The other storyline dealt with an actual robbery — McGarrett and Danny’s under construction restaurant had been burglarized, and Danny remembering how Officer Pua Kai was such a psychopath when he investigated Danny’s stolen Christmas true — they asked Duke (Dennis Chun) specifically to work their case.

Seems as if all of the tools McGarrett was using to fix up the restaurant — in an effort to save money — have been stolen. Pua heads to Kamekona (Taylor Wily) for help on where to find fenced goods — as Kame is a former expert in that area of the criminal world. And Kamekona is more than willing to give him a list of possible fences — if Pua does something for him. It’s like a scene from “The Godfather” with a sweet-faced local girl holding a big umbrella over a seated Kamekona. He tells Pua to get something to eat while he writes out the list, and Pua declines and says he’s not hungry.

“Quid pro quo, brotha. Buy some shrimp. Get some names,” Kamekona says. It’s one of the best lines of the night — that and Danny calling  McGarrett, “Lt. Cargo Pants.

Pua does find the tools. You knew he would, just to get McGarrett and Danny to stop arguing over who left the back door open, and who is the keeper of the keys, and on and on and on. Sometimes, those two need to not argue so much and just go surfing.

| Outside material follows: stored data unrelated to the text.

Computed values

Formula & Space group & System & Method & Remark & Result \\
\hline
Sn5ZnS3Se3 & R3 & - & GGA-PBEsol & - & lowest optical phonon at the zone centre (negative if imaginary) -47.97 cm⁻¹ \\
BeHg3S2Se2 & Fmm2 & - & optPBE-vdW & - & transverse speed of sound in a polycrystal 1.619 km/s; elastic Debye temperature 184.5 K \\
CsKTe & #216 & - & HSE & - & volume 53.6 Å³/atom \\
CaZnOS & P63mc & -0.75% uniaxial strain along [11-20] & r²SCAN+D3(BJ) & - & lowest optical phonon at the zone centre (negative if imaginary) 72.87 cm⁻¹; mean electronic relative permittivity 4.452; long-wavelength refractive index (mean over directions) 2.110 \\
Pb3Ta2O8 & R-3m & on the lattice of Ba3Ta2O8 & GGA-PBEsol & - & lowest optical phonon at the zone centre (negative if imaginary) -55.71 cm⁻¹ \\
Hg2Zn3Se4Te & R3m & - & BEEF-vdW & - & shear modulus (Hill average) 14.80 GPa; Young's modulus (Hill average) 39.82 GPa; elastic constant C11 66.70 GPa; elastic constant C12 31.16 GPa; elastic constant C13 27.71 GPa; elastic constant C33 79.91 GPa \\
MgAg$_{2}$SiTe$_{4}$ & #121 & biaxial ε$_{∥}$ = -3%, (100) plane & HSE & - & lattice constant c 12.32 Å; density 5.264 g/cm³; mean distance to the nearest neighbour 2.618 Å; shortest distance from Ag to its first shell of neighbours 2.755 Å; longest distance from Ag to its first shell of neighbours 2.767 Å; strain normal to the (100) plane 3.833 % \\
Ta$_{3}$GeC & #63 & - & GGA-PBEsol & - & bulk modulus 244 GPa \\
TiCuAl$_{2}$ & #123 & - & WC & - & density of states within about 0.2 eV of the Fermi level 0.466 states/eV per atom; mean Fermi velocity 4.562 10⁵ m/s \\
Ge$_{3}$S$_{4}$Te$_{2}$ & #164 & - & rVV10 & without LO-TO splitting & highest zone-center phonon 347 cm-1 \\
WTlOI$_{4}$ & #12 & - & vdW-DF3-opt2 & - & volume 30.9 Å³/atom \\
RuIr3 & Pmmm & - & HSE & - & density of states within about 0.2 eV of the Fermi level 0.650 states/eV per atom \\
Pd$_{5}$Cd & #65 & - & r²SCAN & without LO-TO splitting & highest zone-center phonon 202 cm-1 \\
KO$_{8}$ & #107 & - & HISS & - & theoretical band gap 0.00 eV \\
AgAl$_{7}$ & #225 & - & r²SCAN & - & resistivity at 300 K 7.1 μΩ cm \\
Sb4SSe3Te2 & R3m & - & MACE-MPA-0+D3(BJ) (machine-learned potential) & - & volume 27.3 Å³/atom \\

First-principles data

crystal & symmetry & system & functional & remark & top zone-centre optical mode [1/cm] & observed \\
\hline
3C-SiC & F-43m & -2% uniaxial strain along [001] & PBEsol & without LO-TO splitting & 797 & unstrained SiC (3C (zinc blende), F-43m): highest zone-centre phonon = 797.5 cm⁻¹ (292 K, FTIR reflectance) \\
cubic K$_{3}$Bi & - & - & PBEsol & without LO-TO splitting & 112 & - \\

But at least Pua did his job and tracked down the stolen goods right to the exact spot you’d never thought they’d be — at the ruins of a family home, where a father is trying to rebuild his house, while his wife and children help. They are living in a tent surrounded by the charred remains of their lives. The man is polite to Pua but worried about why he is there. He tells Pua he bought the tools at a pawn shop — the same one where Pua got his name as the buyer of McGarrett and Danny’s tools — because he couldn’t afford to buy anything new. Their insurance money had not come through — and they were going to live off the land and do what they could for themselves.

And that’s where you see greed turn into some good. Greedy people steal and try and profit over others — without a care in the world who gets hurt or who is destroyed by their greed. It was nice to see for once that a greedy act actually helped someone out. And yes, McGarrett and Danny are out their tools, but maybe it helped them see that they need a little help to make their restaurant work — and to give their relationship a bit of a white flag. In this case of stolen tools, greed was good, as it helped two friends realize what was truly important in life.